There is an argument here, and it’s that Sapkowski and Martin’s worlds are intended as a dramatic spinning-off from recorded history, where - surprise, surprise - women have never really been afforded much respect. There’s certainly fuel for that argument - King’s Landing in A Song of Ice and Fire and the Northern kingdoms in The Witcher are a good stand-in for feudal empire, and both Essos in ASOIAF and places like Zerrikania in The Witcher are decent parallels to a vaguely threatening African or Middle Eastern proxy. Problems arise when you read these parallels too closely, but there’s enough to suggest that the societal issues presented in these worlds are intended to reflect our own history, rather than just invent new conflicts.

Further complicating matters is the fact that series like this tend to have compelling female characters in amongst the swathes of irrelevant, often scantily-clad ones. Martin has Daenerys Targaryen, and Arya Stark, and Cersei Lannister; The Witcher has the sorceresses Philippa Eilhart and Triss Merigold, and the fearsome queen/dragon Saskia. Each one of these is affected by the misogynistic culture they live in, but never quite charismatically suppressed - they have the freedom to develop into characters despite the world around them.

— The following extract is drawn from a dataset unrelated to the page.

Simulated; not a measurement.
{"formula": "TaPt3", "space_group": "P2_1/m", "property": "relaxed structure and ground state", "method": {"name": "vdW-DF3-opt2", "program": "VASP 6.6.1", "in_general": "The crystal is relaxed with density functional theory in VASP, a plane-wave PAW code, using vdW-DF3-opt2, a nonlocal van der Waals functional, with spin. DFT starts from a learned potential's guess (PET-MAD or PET-OMat) where that lies near the starting structure, and from the starting structure too where the guess goes far. A few collinear magnetic orders are tried wherever a moment survives, and the relaxation keeps the starting symmetry unless such an order lowers it. All this is at 0 K, for perfectly ordered crystals, without zero-point energy, spin–orbit coupling or a Hubbard U. VASP gives the energies, forces and stresses, and our own optimiser moves the atoms and the cell, with the stress corrected for the finite cutoff."}, "values": {"volume_Å3_per_atom": 15.64, "density_g_per_cm3": 20.33, "formation_energy_eV_per_atom": -0.731, "band_gap_eV": 0.0, "magnetic_order": "none"}, "structure": {"cell": {"a": 4.899, "b": 5.569, "c": 9.334, "beta": 100.62}, "sites": [["Ta", "2e", 0.1213, 0.25, 0.3774], ["Ta", "2e", 0.2878, 0.25, 0.8728], ["Pt", "2e", 0.7075, 0.25, 0.1281], ["Pt", "2e", 0.892, 0.25, 0.6242], ["Pt", "4f", 0.2084, 0.0013, 0.1229], ["Pt", "4f", 0.38, -0.0012, 0.6257]], "relaxed_in": "vdW-DF3-opt2", "starting_structure": "a measured one from the Crystallography Open Database", "before_relaxation": {"space_group": "P2_1/m", "cell": {"a": 4.869, "b": 5.537, "c": 9.267, "beta": 100.59}, "sites": [["Ta", "2e", 0.125, 0.25, 0.375], ["Ta", "2e", 0.2917, 0.25, 0.875], ["Pt", "2e", 0.7083, 0.25, 0.125], ["Pt", "2e", 0.875, 0.25, 0.625], ["Pt", "4f", 0.2083, 0, 0.125], ["Pt", "4f", 0.375, 0, 0.625]]}}, "measured": ["Measured at an unlisted temperature: a = 4.869 Å, b = 5.537 Å, c = 9.267 Å and β = 100.59° (Transactions of the Metallurgical Society of AIME 233, 855, 1965; COD 1523695). The relaxed volume is 1.9% larger. In the measured cell, the relaxed fractional coordinates put every atom within 0.09 Å of its measured place."], "notes_on_the_results": {"notes": ["Relaxed TaPt₃: space group P2_1/m, 16 atoms in the primitive cell, 15.64 Å³ per atom, 20.33 g/cm³", "Neighbours: Ta1 has 12 Pt at 2.74 to 2.85 Å [anticuboctahedron]. Ta2 has 12 Pt at 2.74 to 2.85 Å [cuboctahedron]. Pt1 has 8 Pt at 2.78 to 2.83 Å and 4 Ta (2 at 2.78, 1 at 2.79 and 1 at 2.85 Å) [cuboctahedron]. Pt2 has 4 Ta (2 at 2.74 and 2 at 2.79 Å) and 8 Pt at 2.77 to 2.87 Å [anticuboctahedron]. Pt3 has 8 Pt at 2.77 to 2.86 Å and 4 Ta at 2.80 to 2.85 Å [cuboctahedron]. Pt4 has 8 Pt at 2.77 to 2.87 Å and 4 Ta (2 at 2.80, 1 at 2.81 and 1 at 2.82 Å) [anticuboctahedron]. The shortest Ta–Ta distance is 3.93 Å.", "Formation energy: −0.731 eV per atom, from bcc Ta (space group Im-3m) and fcc Pt (space group Fm-3m).", "Magnetism: no moments. No lower state came from starting with parallel spins.", "Band gap (vdW-DF3-opt2): none, so it is a metal. The density of states at the Fermi level, averaged over about 0.1 eV, is 0.36 per eV per atom."]}, "run_times": {"this_calculation": ["The learned potential PET-MAD, first guess at the structure, which DFT may not use (16 atoms): 11 s on 4 vCPUs (AMD EPYC).", "VASP, vdW-DF3-opt2 single point, 4 runs (16 atoms): from 88 s (108 k-points, light settings) to 3.0 min (192 k-points) on 32 vCPUs, summing to 9.7 min.", "The learned potential PET-OMat, finite-difference Hessian to precondition DFT's relaxation (16 atoms): 10 s on 4 vCPUs (Intel Xeon).", "VASP, vdW-DF3-opt2 relaxation (16 atoms, 90 k-points, 4 steps): 8.0 min on 32 vCPUs (AMD EPYC).", "VASP, vdW-DF3-opt2 single point with band energies (16 atoms, 192 k-points, bands at 168 k-points): 5.6 min on 32 vCPUs (AMD EPYC).", "Together these used 12 vCPU-hours."]}}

I question the strength of the reasoning that sexism in dark fantasy is a reflection of the history it parallels. First and foremost, there seems to be a little authorial glee in misogyny - there’s a sequence early on in The Witcher 2 that presents a trio of rapists as comic characters, and it’s revolting to play through.

There’s also the fact that Geralt has the unique video game opportunity to insert his penis into a number of the female characters, including a vast array of sex workers, who are often rendered with uncannily similar faces and identical animations. While some of these women will have a character roughly outlined, a good proportion are little more than crudely-textured breasts and a few awkward-sounding moans. Likewise, in the TV adaptation of Game of Thrones, naked women are often thrown into a scene to titillate the viewer, to the point where nudity in HBO shows has become the subject of parody.

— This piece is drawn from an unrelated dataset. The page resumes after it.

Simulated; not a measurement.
{"material": "amorphous Ga₆₂Zn₃₈ oxide", "nominal_atomic_percent": {"Ga": 26.84, "O": 56.71, "Zn": 16.45}, "how_its_cells_were_made": "The learned potential PET-MAD-S 1.6 cooled 6 melts of about 97 atoms (starting temperature 2600 to 3400 K) at 57 to 76 K/ps, with its pressure corrected to DFT's, to 45% of their starting temperature, and then to 300 K in a few ps. VASP, in r²SCAN+rVV10 without spin, then relaxed each glass's atoms and volume at 0 K. Springs kept the hot anions from pairing. So fast a quench leaves more disorder than a real glass has, and the composition may really crystallise or unmix.", "cells": 6, "density": {"method": "The volume that VASP's r²SCAN+rVV10 gave after the learned potential's quench.", "known_error": "It was 4% from the measured density (root mean square) in 45 oxide glasses and dense films.", "g_per_cm3": 5.23}, "thermal_conductivity": {"method": "Calculated by the harmonic theory of Allen and Feldman, in r²SCAN+rVV10 without spin, by our plane-wave PAW DFT code. That relaxed each cell's atoms again at its volume, to 0.003 eV/Å, and found its force constants by perturbation theory, at 500 eV and Γ. They were interpolated to 4×4×4 wavevectors, with the long-ranged forces of the Born charges. A mode's diffusivity sums its couplings to the others by the heat flux, and we gave that sum's delta function a Gaussian's standard deviation of 1 to 1.1 meV, which is four spacings of the lower half of the modes. The modes have Bose–Einstein statistics, and the structure is frozen at every temperature. Anharmonicity, the long free paths of sound waves, any electrons' heat and a film's interfaces are left out.", "known_error": "It usually reads low, and it failed its check on films. For about 55 bulk oxide glasses at room temperature, it gave a median 0.8 of the measured value, and 0.65 to 1.1 for eight in ten. About a quarter of those were measured as diffusivities, which we multiplied by our own heat capacities. For 19 oxide and nitride films the median was 0.8 too, but that range was 0.5 to 1.6, and it predicted the changes between one laboratory's films no better than assuming none. In–Zn and In–Ga–Zn oxides read 0.45 to 0.75, and no oxide of Hf or Zr could be checked. Other temperatures are nearly unchecked, and the cold values can be much lower still, as Si₃N₄'s was at 100 K.", "numerical_tests": "In tests on three to fourteen oxide cells each, other k-points, a higher cutoff or HSE06 moved the value at 300 K by under 2%. Twice the atoms moved Al₂O₃'s by 2%, and SiO₂'s by −1 ± 8%. VASP's force constants, with our own sum, agreed within 3% in two cells.", "at_300_k_w_per_m_k": 0.799, "its_standard_error_over_the_cells": 0.01, "by_cell_at_300_k_w_per_m_k": {"1": 0.797, "2": 0.782, "3": 0.8, "4": 0.811, "5": 0.759, "6": 0.842}, "thermal_diffusivity_at_300_k_mm2_per_s": 0.31, "by_temperature_w_per_m_k": {"100 K": 0.471, "150 K": 0.608, "200 K": 0.697, "250 K": 0.757, "300 K": 0.799, "400 K": 0.85, "500 K": 0.879, "600 K": 0.896}}, "minimum_thermal_conductivity": {"method": "Cahill and Pohl's formula, for comparison, with the speeds of sound from Voigt's averages of VASP's r²SCAN+rVV10 elastic constants. For those a learned potential proposed how the ions follow a strain.", "known_error": "For about 75 oxides and nitrides, the value at 300 K was a median 1.0 times the measured one, and 0.7 to 1.6 for eight in ten. Such cells' Young's moduli average about a fifth under the measured ones, so the speeds are probably a tenth low.", "longitudinal_and_transverse_speeds_km_per_s": [5.04, 2.63], "at_300_k_w_per_m_k": 0.96, "at_high_temperature_w_per_m_k": 1.1}, "thermodynamics": {"method": "Our harmonic sums over the same r²SCAN+rVV10 modes of our DFT code, at constant volume.", "known_error": "They weren't checked against measurements. They leave out anharmonicity, expansion, the glass transition and the configurational entropy.", "heat_capacity_j_per_g_k": {"100 K": 0.22, "150 K": 0.318, "200 K": 0.393, "250 K": 0.45, "300 K": 0.493, "400 K": 0.547, "500 K": 0.578, "600 K": 0.597}, "vibrational_entropy_at_300_k_j_per_k_and_mole_of_atoms": 20.9, "zero_point_energy_mev_per_atom": 66.7}, "vibrations": {"method": "Our sums over the same harmonic r²SCAN+rVV10 modes and Allen–Feldman diffusivities of our DFT code, with the cells pooled. A participation ratio is 1 where all atoms share a mode's energy equally.", "known_error": "They weren't checked against measurements. In four cells of various glasses, VASP's wavenumbers agreed within about 5 cm⁻¹ (root mean square). So small a cell describes the lowest band poorly, and overstates a localised mode's participation ratio.", "columns": ["per cent of the modes", "their mean diffusivity in mm²/s", "per cent of the conductivity at 300 K", "their mean participation ratio at Γ", "per cent of the infrared intensity at Γ, by the Born charges of every cell"], "by_wavenumber_per_cm": {"0 to 50": [1.5, 0.941, 6.1, 0.18, 0.2], "50 to 100": [8.7, 0.474, 17.3, 0.31, 1.2], "100 to 150": [11.7, 0.424, 20.3, 0.36, 2.1], "150 to 200": [10.2, 0.388, 15.8, 0.42, 3.2], "200 to 250": [8.8, 0.335, 11.4, 0.43, 4.7], "250 to 300": [7.9, 0.271, 7.8, 0.41, 5.8], "300 to 350": [7.1, 0.212, 5.3, 0.38, 6.5], "350 to 400": [5.1, 0.154, 2.6, 0.26, 7.2], "400 to 450": [4.0, 0.133, 1.6, 0.17, 8.5], "450 to 500": [4.2, 0.163, 1.9, 0.17, 11.2], "500 to 550": [5.4, 0.169, 2.3, 0.2, 13.9], "550 to 600": [5.7, 0.184, 2.5, 0.2, 11.6], "600 to 650": [5.4, 0.169, 1.9, 0.19, 7.8], "650 to 700": [5.3, 0.16, 1.6, 0.17, 8.5], "700 to 750": [4.4, 0.144, 1.1, 0.14, 3.9], "750 to 800": [3.2, 0.092, 0.4, 0.08, 2.5], "800 to 850": [1.1, 0.026, 0.0, 0.03, 0.8], "850 to 900": [0.3, 0.016, 0.0, 0.02, 0.3]}}, "dielectric_response": {"method": "Perturbation theory in r²SCAN+rVV10 by our DFT code, on a shifted 2×2×2 mesh, with the ions' part from the harmonic modes at Γ. One soft mode can dominate that part in a cell, so these are medians over every cell.", "known_error": "These weren't themselves checked against measurements. In 356 oxide cells both constants were a median 2% above those of a method in VASP, whose static constant erred by about 25% against measured oxides. That one was 1.6 to 1.8 times too high for five of nine films with much La or Zr, and only 0.4 to 0.6 of the four highest measured constants, those of Nb₂O₅, SrTa₂O₆, LaLuO₃ and a bismuth borate.", "electronic_dielectric_constant": 3.65, "static_dielectric_constant": 12.0, "mean_born_charges_e": {"Ga": 2.87, "O": -1.97, "Zn": 2.11}}, "run_times": ["r²SCAN+rVV10 relaxation, perturbation theory with a field and Allen–Feldman sums in our DFT code, 6 runs (97 atoms): 354 to 587 s each on 16 vCPUs (AMD EPYC)."]}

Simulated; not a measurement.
{"formula": "Fe5Ge3O12", "space_group": "Fdd2", "property": "orbital make-up of the electronic states", "method": {"name": "r²SCAN+U (U = 2.5 eV on Fe), with Löwdin's projections of the states", "program": "our DFT code", "known_error": "In our tests on eleven compounds of Cr to Ni, VASP's U, which acts on other orbitals than our DFT code's, gave the d states 1 to 9 points more of the valence edge, in one made the lowest empty state another band's, and moved the d states' centre up by up to 0.4 eV and the anion's p down by up to 0.6 in the five where those were compared, while another choice of orbitals often changes a share by 10 to 60% of itself."}, "notes": ["Our DFT code projects the states on free atoms' orbitals, made orthogonal by Löwdin's method, and our own script averages over energy, so counts and shares are approximate.", "A shell's centre is the mean energy of the middle 80% of its filled states, over all its element's atoms, and its marks are the means around their 10% and 90% points. Its count includes its share of the bonds, so a formally empty shell has one too.", "What a shell has below the lowest energy that is counted, as in the 2s bands of N, O and F, is left out, so its count can be short.", "Energies are from the valence-band top, and states are counted down to −12 eV, or −17 for Ge 4s. A shell may have gaps between its marks, so its centre is a mean and needn't be a level. Weight in a distant band can pull a mark far out, and the centre too.", "The U lowers the filled states of the shell that it acts on and raises the empty ones, so these figures depend on its size.", "The shares of the highest filled and the lowest empty state are means over any states that are degenerate with them. Those within 0.3 eV can differ, since a flatter band nearby can outweigh that state.", "The rest of the states lies in shells that aren't named, such as most elements' outer s, or in no orbital, as between the atoms. Most metals' empty p shells aren't projected on, so their neighbours' counts and shares take in part of that weight.", "The remaining notes are on the crystal's structure and ground state.", "In our tests on oxides, the gap in r²SCAN with a U missed measured ones by 0.5 eV on average, and was about as often too wide as too narrow.", "r²SCAN+U can choose the wrong magnetic order, or give one to a crystal that really has none.", "With a U, an order of the d orbitals can distort a crystal far more than it really does."], "caution": "The crystal's structure or ground state is in some doubt; see the notes after the results.", "values": {"filled_shells": {"Fe 3d": {"electrons_per_atom": 5.9, "centre_eV": -4.93, "lower_mark_eV": -8.3, "upper_mark_eV": -1.1}, "Ge 4s": {"electrons_per_atom": 0.5, "centre_eV": -9.09, "lower_mark_eV": -9.8, "upper_mark_eV": -6.3}, "Ge 4p": {"electrons_per_atom": 1.0, "centre_eV": -6.03, "lower_mark_eV": -7.7, "upper_mark_eV": -3.6}, "O 2p": {"electrons_per_atom": 5.1, "centre_eV": -4.49, "lower_mark_eV": -7.6, "upper_mark_eV": -2.3}}, "shares_within_0.3_eV_of_the_valence_band_top_percent": {"Fe 3d": 92, "O 2p": 6, "the rest": 1}, "shares_within_0.3_eV_of_the_conduction_band_bottom_percent": {"Fe 3d": 90, "O 2p": 8, "Ge 4s": 1, "Ge 4p": 1, "the rest": 1}, "shares_of_the_highest_filled_state_percent": {"Fe 3d": 91, "O 2p": 8, "the rest": 1}, "shares_of_the_lowest_empty_state_percent": {"Fe 3d": 87, "O 2p": 4, "Ge 4s": 4, "Ge 4p": 2, "the rest": 3}}, "structure": {"cell": {"a": 9.724, "b": 9.753, "c": 18.87}, "sites": [["Fe", "8a", 0, 0, 0], ["Fe", "8a", 0, 0, 0.2665], ["Fe", "8a", 0, 0, 0.5437], ["Fe", "16b", 0.0051, 0.2554, 0.146], ["Ge", "8a", 0, 0, 0.7705], ["Ge", "16b", 0.0459, 0.2018, 0.3962], ["O", "16b", 0.0776, 0.3613, 0.2266], ["O", "16b", 0.1016, 0.3656, 0.4187], ["O", "16b", 0.1093, 0.3748, 0.5754], ["O", "16b", 0.1126, 0.326, 0.0664], ["O", "16b", 0.1222, 0.1038, 0.4666], ["O", "16b", 0.1216, 0.3456, 0.8768]], "relaxed_in": "r²SCAN+U (U = 2.5 eV on Fe)", "starting_structure": "a calculated one from the Materials Project"}, "ground_state": {"method": "r²SCAN+U", "program": "our DFT code", "energy_above_hull_meV_per_atom": 29, "magnetic_order": "antiferromagnetic", "kind_of_order_is_decided_in_this_method": false}, "notes_on_the_results": {"notes": ["The remaining notes are on the crystal's structure and ground state.", "The crystal's relaxation began in space group I-42d with 40 atoms in the primitive cell, and didn't keep that symmetry.", "The magnetic order is undecided, since the lowest states are too close to rank with confidence.", "The electrons with a U may settle in several states, and this is the lowest that a search found in this cell."]}, "run_times": {"this_property": ["Our DFT code, r²SCAN+U single point with density of states (40 atoms, 4×4×4 k-mesh, 9×9×9 k-mesh for the density of states, spin-polarised): 9.4 min on 16 vCPUs (AMD EPYC)."]}}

When there’s this much capitulation to the world being presented - when the everyday men on the street are rendered with complex identities and the women have a tendency to spout vaguely flirtatious nonsense and nothing else - it lends credence to the idea that the sexism is there because it’s easy for the author to write, rather than existing as a serious comment on our own history. There are points where this assertion becomes tenuous - especially when female characters become the subject of non-sexual admiration, or have agency that doesn’t depend on the efforts of a related male character - but it’s strong enough to merit consideration.

At times, it’s as if dark fantasy writers like Martin and Sapkowski are taking their idea of darkness from stand-up comedy open mic nights, where the idea of taking no prisoners often ends up translating to punching down as often and as hard as possible. There’s a casualness and an incredible frequency to the way that awful people are granted a voice in this sort of media that suggests the authors are doing so more to inject some idea of societal colour. The presence of misogyny becomes just another brushstroke, rather than a thought-out facet.

There is going to be a third Witcher game. A little while back, the design document was leaked, along with this prompt:

We talk to Keira Metz and she gives us a task: remove the curse from the tower in the swamps. (Boob physics eye candy, appropriately prepared dialogue).

When I see stuff like this, I feel exasperated rather than outraged, but above all it confirms my suspicions - in worlds like this, titillation is as much a part of narrative intention as it is about the fantasy society itself.